A decade ago, the Barths began growing as a hobby. “We started with 10 arbequina trees,” says Beth, a delicate-tasting varietal ideal for producing oil with an intense fruitiness. “They’re big trees now.”

Over time, the couple expanded their grove, and now cultivate 100 trees, mostly arbequina with some additional koroneiki—an ideal Greek olive for oil production. “And we recently bought some hojiblancas from Texas—a table olive,” says Beth.

“We have to keep the weeds out,” she says, “and ants … especially around the little trees as they’re getting established. The big trees aren’t so much of a worry.”

The two biggest challenges in Florida, says Garcia, are “chill hours” and summer rainfall. Cool weather promotes olive fruiting. The stone fruit requires 200 to 300 chill hours (below 47 degrees) each year for flower bud development, so in some years, Florida may not get that amount of time. However, in the Bushnell area, those chill hours average from 200 to 300 in a typical year.

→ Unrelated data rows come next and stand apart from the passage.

Estimates from a network trained on simulations for real and hypothetical materials (not simulated directly)

With ML-r²SCAN, we obtain for amorphous 43ZnO–24WO3–17SiO2–16SnO2 (mol%) (remark: a learned potential made the glass) a static dielectric constant of 11.0.

Calculations on amorphous Sb34As14Fe12Se40 with ML-r²SCAN (remark: a learned potential made the glass) yield a static dielectric constant of 26.2.

With ML-r²SCAN, we obtain for amorphous 56.2Y2O3–43.8SiO2 (mol%) (remark: a learned potential made the glass) a static dielectric constant of 14.5.

With ML-r²SCAN, we obtain for amorphous 47.1Al2O3–21La2O3–31.9SiO2 (mol%) (remark: a learned potential made the glass) a static dielectric constant of 11.5.

With ML-r²SCAN, we obtain for amorphous S15Ge7Se5Te73 (remark: a learned potential made the glass) a static dielectric constant of 29.3.

Calculations on amorphous 58SiO2–38GeO2–4BaO (mol%) with ML-r²SCAN (remark: a learned potential made the glass) yield a static dielectric constant of 4.97.

With ML-r²SCAN, we obtain for amorphous 63Y2O3–37Ga2O3 (mol%) (remark: a learned potential made the glass) a static dielectric constant of 16.1.

Calculations on amorphous 47.1P2O5–52.9TeO2 (mol%) with ML-r²SCAN (remark: a learned potential made the glass) yield a static dielectric constant of 12.0.

Calculations on amorphous 73Al2O3–27La2O3 (mol%) with ML-r²SCAN (remark: a learned potential made the glass) yield a static dielectric constant of 13.1.

Calculations on amorphous 96.4SiO2–2.6B2O3–1Al2O3 (mol%) with ML-r²SCAN (remark: a learned potential made the glass) yield a static dielectric constant of 3.75.

Calculations on amorphous Si44Ge42Zr14 oxynitride with 37% N with ML-r²SCAN (remark: a learned potential made the glass) yield a static dielectric constant of 8.9.

Calculations on amorphous Si0.58B0.17Ca0.14Zr0.11O1.121N0.436 with ML-r²SCAN (remark: a learned potential made the glass) yield a static dielectric constant of 7.8.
Approximate values from a learned model for known or invented materials (not first-principles results).

BiGe8O7 [Cmmm, no. 65], V_O migration, path: the easiest by ML-r2SCAN on a learned potential's paths => migration energy barrier 0.8 eV
titanium monosilicide [Pnma, no. 62], Si_i migration, path: the easiest by ML-r2SCAN on a learned potential's paths => migration energy barrier 0.8 eV
Cd3BeSb2Te7 [R3m, no. 160], Te_i migration, path: the easiest by ML-HSE06 on a learned potential's paths => migration energy barrier 0.3 eV
CaFe2O4-type strontium scandate, V_O migration, ion charge: -2, path: the easiest by ML-r2SCAN on a learned potential's paths => migration energy barrier 0.7 eV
Task: estimate the ML-r2SCAN result for HfZrMgOx glass (Hf:Zr:Mg = 63:25:12) (remark: a learned potential made the glass).
Answer: static k value 20

Task: estimate the ML-r2SCAN result for CaAlZnOx glass (Ca:Al:Zn = 45:43:12) (remark: a learned potential made the glass).
Answer: static k value 11

Q: What does ML-r2SCAN give for TaScOx glass (Ta:Sc = 90:10) (remark: a learned potential made the glass)?
A: The static k value is 19.

Q: What does ML-r2SCAN give for AlBaPOx glass (Al:Ba:P = 62:30:8) (remark: a learned potential made the glass)?
A: The static k value is 10.

Q: What does ML-r2SCAN give for amorphous B28Se59Te13 (remark: a learned potential made the glass)?
A: The static k value is 9.

Q: What does ML-r2SCAN give for NbBiTiOx glass (Nb:Bi:Ti = 51:37:12) (remark: a learned potential made the glass)?
A: The static k value is 28.

Q: What does ML-r2SCAN give for amorphous Co60Si17Al15Ti8 oxide (remark: a learned potential made the glass)?
A: The static k value is 11.

Task: estimate the ML-r2SCAN result for Al–As–Se glass (19 at.% Al, 7 at.% As and 74 at.% Se) (remark: a learned potential made the glass).
Answer: static k value 9

Q: What does ML-r2SCAN give for GeAsSe glass (atomic ratio Ge:As:Se = 40:20:40) (remark: a learned potential made the glass)?
A: The static k value is 17.

Task: estimate the ML-r2SCAN result for amorphous Bi52Sn48 oxide (remark: a learned potential made the glass).
Answer: static k value 21

Q: What does ML-r2SCAN give for Sb–Te–Se glass (8 at.% Sb, 27 at.% Te and 65 at.% Se) (remark: a learned potential made the glass)?
A: The static k value is 21.

Task: estimate the ML-r2SCAN result for ZnZrInOx glass (Zn:Zr:In = 49:34:17) (remark: a learned potential made the glass).
Answer: static k value 18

Machine-learning estimates for real and hypothetical materials (not first-principles results):

Compound & Space group & System & Theory & Remark & Result \\
\hline
Al(001) on Y2O3(110) (bixbyite structure) & - & - & ML-r2SCAN+rVV10 & this method failed a lab check & W$_{sep}$ 1.26 J/m2 \\
Ga1 Nb1 Rh2 & P4/mmm & - & ML-r²SCAN & - & shear modulus 105 GPa \\
C$_{32}$H$_{32}$N$_{6}$O$_{2}$ & P$\bar{1}$ & - & ML-r²SCAN & - & isotopically pure average lattice thermal conductivity at 300 K (r2SCAN, BTE) 1.67 W/m·K \\
amorphous Si73Zr21B6 oxide & - & - & ML-r2SCAN+rVV10 & a learned potential made the glass & modulus of elasticity in tension 64 GPa \\
amorphous Al$_{2}$O$_{3}$-SiO$_{2}$-Y$_{2}$O$_{3}$ (molar ratio 33.6:60.1:6.3) & - & - & ML-r²SCAN & a learned potential made the glass & formation energy E$_{f}$ -3.09 eV per atom \\
crystalline Ti$_{3}$ZrN$_{4}$/amorphous HfSiO$_{4}$ interface & - & - & ML-r²SCAN & a learned potential made the glass; this method failed a lab check & effective workfunction Φ$_{eff}$ 3.84 eV \\
Ba3 Mo1 O9 Sc2 & P$\bar{3}$m1 & (10$\bar{1}$1) slab, from the bulk band edges & ML-HSE06 & - & VBM depth below vacuum 5.83 eV \\
Ir & Im$\bar{3}$m & Ru at infinite dilution & ML-r²SCAN & - & heat of solution ΔH$_{sol}$ from the pure element -0.12 eV \\
Ga1 Ni1 Pt1 Sc1 & P$\bar{3}$m1 & (0001) slab & ML-r2SCAN+rVV10 & - & E$_{vac}$ − E$_{F}$ 3.92 eV \\
Cs1 Na2 O4 P1 & P2$_{1}$/c & - & ML-r²SCAN & - & high-frequency dielectric constant 2.42 \\
In$_{x}$Ga$_{1-x}$As (x = 0.8125)–In$_{0.0625}$Al$_{0.9375}$P$_{0.9375}$Sb$_{0.0625}$ heterointerface, (001) orientation, at the in-plane lattice constant of GaSb & - & - & ML-HSE06 + SOC & this method failed a lab check & ΔE$_{c}$ (second layer relative to the first layer) 0.55 eV \\
Bi8 La1 O24 Rh4 Y3 & P$\bar{1}$ & - & ML-r²SCAN & - & ε$_{s}$ 37.6 \\
Pt2 Sc2 Sn1 Te1 & I$\bar{4}$2d & - & ML-r²SCAN & - & effective mass (holes) 0.48 mₑ \\
CuZn3O3 & P4/nmm & (111) surface & ML-r²SCAN & - & γ$_{surf}$ 0.77 J/m2 \\
Br3 Cr1 Tl1 & Pnma & (201) slab, from the bulk band edges & ML-HSE06 & - & VBM depth below vacuum 6.02 eV \\
Cd2 Mg2 Se3 Te1 & C2 & - & ML-HSEsol & - & ε$_{s}$ 8.0 \\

Task: estimate the ML-r2SCAN+rVV10 with HSE06 band edges result for Sb_S in BaS2 in I4/mmm, tetragonal (in the growth that favours it most) (remark: further charges may be stable).
Answer: midgap formation energy 2.7 eV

crystal & symmetry & theory & remark & highest Γ-point phonon frequency [1/cm] \\
\hline
NaLiPo & #129 & ML-r2SCAN+rVV10 & without LO-TO splitting & 313 \\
{"compound": "Cr3FeB2", "space_group": "No. 42", "system": "Va_B migration, path: the easiest", "method": "ML-r2SCAN on a learned potential's paths", "migration barrier [eV]": 2.06}
{"compound": "Rh3Te4", "space_group": "No. 166", "system": "Va_Te migration, path: the easiest", "method": "ML-r2SCAN+rVV10 on a learned potential's paths", "migration barrier [eV]": 1.58}
{"compound": "Cr2(OH)3Cl3", "space_group": "No. 6", "system": "Va_H migration, ion charge: 2, path: the easiest", "method": "ML-r2SCAN on a learned potential's paths", "migration barrier [eV]": 0.71}
{"compound": "Pt2InBTe4", "space_group": "No. 121", "system": "migration of the Pt interstitial, ion charge: 1, path: the easiest", "method": "ML-r2SCAN+rVV10 on a learned potential's paths", "migration barrier [eV]": 0.80}
{"compound": "Cr2MnGaC", "space_group": "P4/mmm", "system": "Cr migration by the vacancy mechanism, path: the easiest", "method": "ML-r2SCAN on a learned potential's paths", "migration barrier [eV]": 1.87}
{"compound": "CaAg2B2SeN2", "space_group": "P-3m1", "system": "Se migration by the vacancy mechanism, path: the easiest", "method": "ML-r2SCAN on a learned potential's paths", "migration barrier [eV]": 1.29}
{"compound": "P2CoGe", "space_group": "F-43m", "system": "P migration by the vacancy mechanism, path: the easiest", "method": "ML-r2SCAN on a learned potential's paths", "migration barrier [eV]": 0.87}
{"compound": "Al4CoCuO5", "space_group": "No. 111", "system": "migration of the O interstitial, path: the easiest", "method": "ML-r2SCAN+U on a learned potential's paths", "migration barrier [eV]": 1.15}
{"compound": "copper(II) pyrophosphate", "space_group": "No. 11", "system": "Va_Cu migration, ion charge: 1, path: the easiest", "method": "ML-r2SCAN+rVV10 on a learned potential's paths", "migration barrier [eV]": 1.21}
{"compound": "TiNiSn9Bi7N18", "space_group": "P-6m2", "system": "N migration by the vacancy mechanism, path: the easiest", "method": "ML-r2SCAN+rVV10 on a learned potential's paths", "migration barrier [eV]": 1.34}
{"compound": "Ac3Sc3Ge2Se2S2", "space_group": "No. 38", "system": "migration of the S interstitial, path: the easiest", "method": "ML-r2SCAN on a learned potential's paths", "migration barrier [eV]": 1.12}
{"compound": "BaSn3", "space_group": "No. 194", "system": "migration of the Sn interstitial, path: the easiest", "method": "ML-r2SCAN on a learned potential's paths", "migration barrier [eV]": 0.14}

Another concern, says Garcia, “Rainfall knocks the blooms off” if the trees flower in mid- to late spring. But at least in the past few years, we’re seeing blooming unusually early—February and March—so summer rainfall may not consistently be an issue.”

Right now, the Barths aren’t too concerned about any of that, though. “At this point,” says Beth, “We’re not that big. Eventually, we’ll probably have the olives pressed and sell locally, but we have no olive press nearby, and many of the presses require a minimum of 50 pounds of olives in order to press.”

So, what do the couple do with the olives they pick now?

“Eat ’em!” John booms. “Beth pickles them and puts them in a garlic brine! Right now they’re for our own use and consumption until the trees get big enough.

“We’re stumbling along,” he adds. “Everything we’ve done is what we’ve learned on the Internet. We’re finding what works, and finding that the olive trees, in general, don’t require a whole lot of attention.”